Among the troubled institutions, FAS Finance has the highest non-performing loans (NPLs) at 99.93 per cent, while GSP Finance has the lowest at 59 per cent.

"Given the current financial condition, general investors have little to hope for, as they would be at the bottom of the repayment hierarchy," said Akramul Alam, head of research at Royal Capital.

In other words, once assets are sold and liabilities settled, little-or nothing-may remain for ordinary shareholders.

Under liquidation rules, external creditors are

paid first, followed by depositors, debenture holders, and preferential shareholders.

"In such insolvency-driven liquidation, shareholders sit at the very bottom of the list of claimants," Alam said.

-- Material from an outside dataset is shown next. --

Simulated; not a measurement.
{"formula": "CaIn", "space_group": "I4/mmm", "property": "phonon spectrum", "method": {"name": "harmonic phonons by finite displacements in r²SCAN", "program": "The DFT code for the forces and phonopy 4.13 for the interpolation, with our own scripts for the force constants and sums", "known_error": "In our tests on crystals that r²SCAN makes metals without moments, the entropy at 298 K was typically 2% from the measured one and at worst 13% too low (13 crystals), the highest optical frequency at Γ, without any longitudinal shift, typically 4% and at worst 14% (14), and the zone's boundary wasn't tested."}, "notes": ["The force constants are from frozen waves at 4 distinct wavevectors, on a superlattice that is at least 13 Å across.", "The electrons are smeared by 0.15 eV, which weakens any anomaly that comes from the Fermi surface.", "The sums over the modes are given whether or not the crystal survives to each temperature, and leave out anharmonicity, thermal expansion and the electrons' part.", "The k-points can move a metal's low modes far: in our tests a denser mesh raised one by half in one metal, and made a large imaginary one real in another.", "An instability that the Fermi surface causes between the calculated wavevectors could be missed, as could a weak one to a uniform strain.", "The Debye temperature is that of a Debye spectrum with the same mean frequency, and can lie far from the usual one, which rests on the sound waves.", "The dispersion's lines are in the reciprocal axes of the conventional cell, and run from Γ up to the wave that doubles the primitive cell. A point with * is interpolated, which is least sure for the lowest branches, and can make a real mode imaginary.", "Wavevectors q are in the reciprocal axes of the conventional cell."], "values": {"has_imaginary_modes": false, "highest_frequency_cm-1": 199, "optical_frequencies_at_gamma_cm-1": [37, 66, 66, 70, 76, 76, 76, 84, 85, 109, 109, 127, 144, 144, 158, 174, 188, 188, 191, 191, 199], "frequencies_at_zone_boundary_cm-1": {"q = (1/2, 0, 1/2)": [40, 44, 59, 64, 66, 75, 78, 80, 83, 84, 92, 99, 127, 130, 143, 146, 151, 156, 161, 163, 170, 183, 187, 188], "q = (1/2, 1/2, 0)": [54, 57, 66, 69, 73, 79, 80, 82, 83, 89, 95, 102, 135, 146, 150, 155, 156, 156, 161, 163, 164, 168, 176, 191], "q = (0, 0, 1)": [73, 74, 74, 80, 81, 83, 83, 91, 92, 92, 94, 95, 123, 123, 130, 130, 134, 144, 155, 180, 180, 185, 185, 187]}, "dispersion_cm-1": {"(ζ, 0, 0)": {"ζ = 0": [0, 0, 0, 37, 66, 66, 70, 76, 76, 76, 84, 85, 109, 109, 127, 144, 144, 158, 174, 188, 188, 191, 191, 199], "ζ = 1/4*": [28, 29, 38, 52, 66, 71, 72, 74, 77, 81, 86, 91, 113, 122, 129, 141, 150, 156, 171, 182, 184, 187, 190, 197], "ζ = 1/2*": [52, 52, 63, 69, 76, 76, 78, 79, 81, 82, 88, 101, 122, 131, 135, 150, 151, 160, 164, 167, 169, 184, 187, 192], "ζ = 3/4*": [68, 70, 74, 75, 78, 80, 83, 84, 86, 92, 93, 98, 127, 128, 134, 139, 142, 147, 158, 172, 179, 181, 185, 188], "ζ = 1": [73, 74, 74, 80, 81, 83, 83, 91, 92, 92, 94, 95, 123, 123, 130, 130, 134, 144, 155, 180, 180, 185, 185, 187]}, "(ζ, ζ, 0)": {"ζ = 0": [0, 0, 0, 37, 66, 66, 70, 76, 76, 76, 84, 85, 109, 109, 127, 144, 144, 158, 174, 188, 188, 191, 191, 199], "ζ = 1/8*": [18, 20, 31, 45, 67, 68, 71, 74, 75, 83, 85, 86, 114, 114, 128, 143, 146, 157, 173, 186, 186, 188, 190, 198], "ζ = 1/4*": [34, 39, 58, 59, 68, 69, 75, 75, 76, 85, 91, 92, 124, 127, 133, 143, 153, 154, 169, 179, 180, 181, 187, 195], "ζ = 3/8*": [48, 52, 66, 69, 71, 77, 78, 79, 82, 84, 94, 99, 132, 143, 144, 144, 149, 161, 165, 166, 171, 172, 181, 192], "ζ = 1/2": [54, 57, 66, 69, 73, 79, 80, 82, 83, 89, 95, 102, 135, 146, 150, 155, 156, 156, 161, 163, 164, 168, 176, 191]}, "(0, 0, ζ)": {"ζ = 0": [0, 0, 0, 37, 66, 66, 70, 76, 76, 76, 84, 85, 109, 109, 127, 144, 144, 158, 174, 188, 188, 191, 191, 199], "ζ = 1/4*": [25, 25, 30, 44, 66, 66, 67, 75, 78, 78, 83, 85, 111, 111, 132, 142, 142, 157, 169, 187, 187, 190, 190, 196], "ζ = 1/2*": [48, 48, 58, 62, 69, 71, 71, 73, 82, 84, 84, 86, 116, 116, 137, 137, 142, 154, 157, 185, 185, 187, 187, 189], "ζ = 3/4*": [66, 66, 73, 74, 79, 79, 81, 81, 85, 90, 90, 92, 121, 121, 132, 132, 142, 148, 151, 181, 181, 186, 186, 187], "ζ = 1": [73, 74, 74, 80, 81, 83, 83, 91, 92, 92, 94, 95, 123, 123, 130, 130, 134, 144, 155, 180, 180, 185, 185, 187]}}, "density_of_states": {"bin_width_cm-1": 10, "percent_of_modes": [0, 0, 1, 1, 3, 5, 8, 14, 13, 5, 0, 1, 3, 7, 8, 8, 5, 6, 10, 2]}, "mean_frequency_cm-1": 116, "mean_frequency_by_element_cm-1": {"Ca": 150, "In": 82}, "debye_temperature_of_the_mean_frequency_K": 223, "widest_gap_cm-1": 7, "branch_groups": [{"branches": 12, "range_cm-1": [0, 102], "kinetic_energy_percent": {"In": 90}}, {"branches": 12, "range_cm-1": [109, 199], "kinetic_energy_percent": {"Ca": 90}}], "zero_point_energy_meV_per_atom": 21.6, "vibrational_free_energy_meV_per_atom": {"50 K": 21, "100 K": 14, "200 K": -12, "298 K": -51, "600 K": -212, "1000 K": -486}, "vibrational_entropy_J_per_K_mol_atoms": {"50 K": 6.5, "100 K": 17.5, "200 K": 32.6, "298 K": 42.1, "600 K": 59.3, "1000 K": 71.9}, "isochoric_heat_capacity_J_per_K_mol_atoms": {"50 K": 11.6, "100 K": 19.5, "200 K": 23.4, "298 K": 24.2, "600 K": 24.8, "1000 K": 24.9}, "isochoric_specific_heat_at_298_K_J_per_g_K": 0.313, "mean_on_site_force_constant_N_per_m": {"Ca": 56, "In": 52}, "rms_displacement_along_one_axis_at_298_K_Å": {"Ca": 0.116, "In": 0.117}, "rms_displacement_along_one_axis_at_0_K_Å": {"Ca": 0.056, "In": 0.045}, "rms_displacement_by_axis_at_298_K_Å": {"Ca": {"c": 0.123, "perpendicular to c": 0.112}, "In": {"c": 0.124, "perpendicular to c": 0.114}}}, "structure": {"cell": {"a": 7.361, "c": 8.34}, "sites": [["Ca", "4d", 0, 0.5, 0.25], ["Ca", "4e", 0, 0, 0.2078], ["In", "8h", 0.2822, 0.2822, 0]], "relaxed_in": "r²SCAN", "starting_structure": "a calculated one from the Materials Project"}, "ground_state": {"method": "r²SCAN", "program": "dft", "energy_above_hull_meV_per_atom": 0, "magnetic_order": "none"}, "notes_on_the_results": {"notes": ["The zone's boundary is listed only where a wave doubles the cell. The softest mode there has 83% of its kinetic energy on In and 17% on Ca."]}, "run_times": {"this_property": ["r²SCAN single point (8 atoms, 8×8×8 k-mesh): 16 s on 4 vCPUs (AMD EPYC).", "r²SCAN single point, 20 runs: from 21 s (8 atoms, 8×8×8 k-mesh) to 96 s (16 atoms, 256 k-points) on 16 vCPUs, summing to 16 min.", "phonopy, phonon spectrum and thermal properties from given force constants (8 atoms): 1 s on 4 vCPUs (AMD EPYC).", "phonopy, phonon density of states from given force constants (8 atoms): 2 s on 4 vCPUs (AMD EPYC).", "phonopy, phonon dispersion from given force constants (8 atoms): 2 s on 4 vCPUs (AMD EPYC).", "Together these used 4.4 vCPU-hours."]}}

"HSE06-D3(BJ)": -0.55, "spread": "0.26 eV (41%)"}, "reaction_energy_with_the_by_product_in_the_gas_eV": {"r²SCAN+rVV10": -0.37, "rev-vdW-DF2": -0.33, "optB88-vdW": -0.47, "HSE06-D3(BJ)": -0.64, "spread": "0.31 eV (84%)"}, "desorption_barrier_of_the_by_product_eV": {"r²SCAN+rVV10": 0.33, "rev-vdW-DF2": 0.24, "optB88-vdW": 0.28, "HSE06-D3(BJ)": 0.25, "spread": "0.09 eV (27%)"}, "vibrations": "calculated", "log10_prefactor_per_second_at_400_C": 12.1, "notes_on_the_results": {"doubts": ["Another proposed path, which might be lower, came to nothing in DFT."]}}, "log10_rate_of_the_fastest_reaction_per_site_per_second": {"r²SCAN+rVV10": [4.0, 3.1, 2.4], "rev-vdW-DF2": [2.0, 1.2, 0.8], "optB88-vdW": [3.7, 2.3, 1.7], "HSE06-D3(BJ)": [3.5, 2.5, 1.8], "spread": [2.0, 1.9, 1.6]}, "other_reactions": [{"equation": "MoF₆ → MoF₅* + F*, opening one of the face's Si–N bonds", "r²SCAN+rVV10": {"top_eV": -0.64, "reaction_energy_eV": -1.85}, "notes_on_the_results": {"doubts": ["At 400 °C its product mostly falls back."]}}]}}, "co_reactant_on_the_clean_surface": {"Cu(100)": {"cell": "1.01 nm², 64 atoms before the gas, 4×4 k-points and 510 eV", "whole_molecule": {"held_by": "no bond or hydrogen bond, going by distances", "shortest_distances_Å": {"its H to the face's Cu": 1.81}, "its_most_stretched_bond": "H–H, by 6%", "bader_charge_of_the_bound_molecule_e": -0.02, "binding_energy_eV": {"r²SCAN+rVV10": -0.08, "rev-vdW-DF2": 0.05, "optB88-vdW": 0.08, "spread": "0.16 eV"}, "vibrations": "calculated", "desorption": {"log10_rate_constant_per_second": {"r²SCAN+rVV10": ["at once", "at once", "at once"], "rev-vdW-DF2": ["at once", "at once", "at once"], "optB88-vdW": ["at once", "at once", "at once"]}}}, "fastest_reaction_by_r²SCAN+rVV10_at_400_C": {"equation": "H₂ → H* + H*", "doubts": ["Some of these results are doubtful; see the notes after them."], "sort": "scission of its H–H bond", "lengths_at_its_top_Å": {"H–H, parting": 1.08}, "bader_charge_of_the_gas's_atoms_at_its_end_e": -0.6, "barrier_eV": {"r²SCAN+rVV10": 0.32, "rev-vdW-DF2": 0.39, "optB88-vdW": 0.46, "spread": "0.14 eV (44%)"}, "top_eV": {"r²SCAN+rVV10": 0.23, "rev-vdW-DF2": 0.44, "optB88-vdW": 0.54, "spread": "0.31 eV (135%)"}, "reaction_energy_eV": {"r²SCAN+rVV10": -0.64, "rev-vdW-DF2": -0.31, "optB88-vdW": -0.18, "spread": "0.46 eV (72%)"}, "vibrations": "calculated", "log10_prefactor_per_second_at_400_C": 12.0, "notes_on_the_results": {"doubts": ["By r²SCAN+rVV10 at 400 °C its H could return within a second, so its rate holds only if that H is carried off."]}}, "log10_rate_of_the_fastest_reaction_per_site_per_second": {"r²SCAN+rVV10": [2.3, 2.7, 2.9], "rev-vdW-DF2": [0.2, 1.1, 1.7], "optB88-vdW": [-0.7, 0.4, 1.1], "spread": [3.0, 2.3, 1.8]}}}, "co_reactant_on_what_the_precursor_leaves_at_250_C": {"Si₃N₄": {"the_fragment": "It's the product of N–H* + MoF₆ → N–MoF₅* + HF. The fragment is taken as given. By r²SCAN+rVV10 at 250 °C and 10 Pa it forms at 10^4.0 s⁻¹ for each site. That first reaction has doubts of its own. An atom that is called the face's may be the fragment's.", "cell": "1.16 nm², 110 atoms before the gas, 1×1 k-points and 570 eV", "whole_molecule": {"held_by": "no bond or hydrogen bond, going by distances", "shortest_distances_Å": {"its H to the face's Si": 3.14}, "bader_charge_of_the_bound_molecule_e": 0.0, "binding_energy_eV": {"r²SCAN+rVV10": -0.08, "rev-vdW-DF2": -0.09, "optB88-vdW": -0.11, "HSE06-D3(BJ)": -0.1, "spread": "0.03 eV"}, "vibrations": "calculated", "desorption": {"log10_prefactor_per_second_at_400_C": 12.4, "log10_rate_constant_per_second": {"r²SCAN+rVV10": [12.7, 12.6, 12.6], "rev-vdW-DF2": [12.6, 12.6, 12.5], "optB88-vdW": [12.4, 12.4, 12.4], "HSE06-D3(BJ)": [12.5, 12.5, 12.4], "spread": [0.3, 0.2, 0.2]}}}, "fastest_reaction_by_r²SCAN+rVV10_at_400_C": {"equation": "MoF₅* + H₂ → MoHF₄* + HF", "doubts": ["Some of these results are doubtful; see the notes after them."], "sort": "transfer of its hydrogen to the fragment's F", "lengths_at_its_top_Å": {"H–H, parting": 2.05, "Mo–F, parting": 3.18, "Mo–H, forming": 1.65}, "barrier_eV": {"r²SCAN+rVV10": 0.89, "rev-vdW-DF2": 0.95, "optB88-vdW": 1.01, "HSE06-D3(BJ)": 0.98, "spread": "0.12 eV (13%)"}, "top_eV": {"r²SCAN+rVV10": 0.81, "rev-vdW-DF2": 0.86, "optB88-vdW": 0.9, "HSE06-D3(BJ)": 0.88, "spread": "0.09 eV (11%)"}, "reaction_energy_with_the_by_product_in_the_gas_eV": {"r²SCAN+rVV10": 1.52, "rev-vdW-DF2": 1.47, "optB88-vdW": 1.56, "HSE06-D3(BJ)": 1.07, "spread": "0.49 eV (32%)"}, "the_same_with_the_product_settled_to_a_lower_form_which_the_rates_do_not_use_eV": {"r²SCAN+rVV10": 1.02, "rev-vdW-DF2": 0.99, "optB88-vdW": 1.09, "HSE06-D3(BJ)": 0.54, "spread": "0.55 eV (54%)"}, "desorption_barrier_of_the_by_product_eV": {"r²SCAN+rVV10": 0.72, "rev-vdW-DF2": 0.65, "optB88-vdW": 0.68, "HSE06-D3(BJ)": 0.66, "spread": "0.07 eV (10%)"}, "vibrations": "calculated", "log10_prefactor_per_second_at_400_C": 9.0, "notes_on_the_results": {"doubts": ["Its saddle is very loose, or another motion's."]}}, "log10_rate_of_the_fastest_reaction_per_site_per_second": {"r²SCAN+rVV10": [-9.0, -5.6, -3.7], "rev-vdW-DF2": [-8.6, -5.4, -3.7], "optB88-vdW": [-9.4, -6.0, -4.1], "HSE06-D3(BJ)": [-7.3, -5.1, -3.7], "spread": [2.1, 0.9, 0.4]}}}, "comparison": {"about": "These are calculated steps on ideal slabs, and no forecast of whether or where a film grows, even where the methods agree. A rule that we built on such steps called 22 of 50 published cases of selective deposition rightly (44%), where always saying “no selectivity” gets 25. What follows comes from the same states as the rates above. The precursor's uptake is how often an empty site gains it for at least a second. Where the bound molecule stays that long, every collision is assumed to count, less any that a calculated saddle before that state turns back. Otherwise it's the collisions times the chance of its likeliest reaction that leaves its central atom there. It has a range where a product can fall back or carry that atom off, or where the whole molecule, if it ignored its neighbours, would fill most sites but leaves within a second, as the further step that uses that state up takes a second or no time.", "log10_of_the_precursor's_uptake_on_Cu(100)_over_that_on_Si₃N₄": {"r²SCAN+rVV10": [0.2, "-2.6 to 1.0", "-3.9 to 1.7"], "rev-vdW-DF2": ["-10.1 to -2.0", "-10.0 to -1.1", "-9.9 to -0.6"], "optB88-vdW": ["-9.8 to 0.5", "-9.5 to -0.6", "-10.5 to -0.2"], "spread": [10.3, 7.4, 6.6]}, "at_400_C": "By r²SCAN+rVV10, on Cu(100) the precursor is taken up by reacting (MoF₆ → MoF₅* + F*), at about 10^1 s⁻¹, or at about 10^4 s⁻¹ if the whole molecule, which fills most sites but leaves within a second, is used up at once. On Cu(100) that uptake is an empty site's, but most sites hold the whole molecule, and so react at about 10^-3 s⁻¹. On Si₃N₄ the precursor is taken up by reacting (N–H* + MoF₆ → N–MoF₅* + HF), at about 10^3 s⁻¹. Its calculated uptake is left undecided between the two by r²SCAN+rVV10 and optB88-vdW, but at least tenfold faster on Si₃N₄ by rev-vdW-DF2. It's over 1 s⁻¹ on both by r²SCAN+rVV10."}, "run_times": {"about": "Measured hours of all the calculations that this pair draws on, most of which other records share. A card is a GPU.", "programs": ["dft", "dft", "PET-MAD-S 1.6.0", "simple-dftd3 1.7"], "r²SCAN+rVV10": {"core_hours": 568.32}, "rev-vdW-DF2": {"core_hours": 29.43}, "optB88-vdW": {"core_hours": 19.99}, "HSE06-D3(BJ)": {"core_hours": 0.28, "card_hours": 0.09}, "searches, and other runs": {"core_hours": 148.22, "card_hours": 0.1}}}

How much will be repaid to depositors

The central bank governor said individual depositors would recover their principal amounts before Ramadan in February this year. The government has verbally approved around Tk 50 billion for depositor repayments.

However, total deposits at the affected NBFIs stood at Tk 153.70 billion. Of this amount, Tk 35.25 billion belonged to individual depositors, while Tk 118.45 billion was held by banks and corporate clients, according to central bank data.

Who is responsible for the collapse

The collapse of the institutions reflects a collective failure of auditors, regulators-including Bangladesh Bank and the Bangladesh Securities and Exchange Commission (BSEC)-and company management.

Investors were misled by financial statements that concealed the true extent of defaulted loans.

"The financial distress is not sudden. The institutions have long been plagued by poor governance and unchecked irregularities," said Salim Afzal Shawon, head of research at BRAC EPL Stock Brokerage.

Auditors and credit rating agencies must be held accountable, and regulators cannot evade responsibility either, Shawon added.

Industry insiders also blame the central bank for approving flawed financial statements and, in many cases, determining the level of loan-loss provisions companies were required to maintain.

Bangladesh Bank spokesperson Arief Hossain Khan recently said the central bank was unable to ensure good governance due to political influence and regulatory limitations during the previous regime.

"Besides, many clients of the companies obtained court orders preventing them from being classified as defaulters," Khan said.

The institutions will be liquidated under the Bank Resolution Ordinance 2025, the country's first comprehensive framework for resolving failing banks and non-bank financial institutions.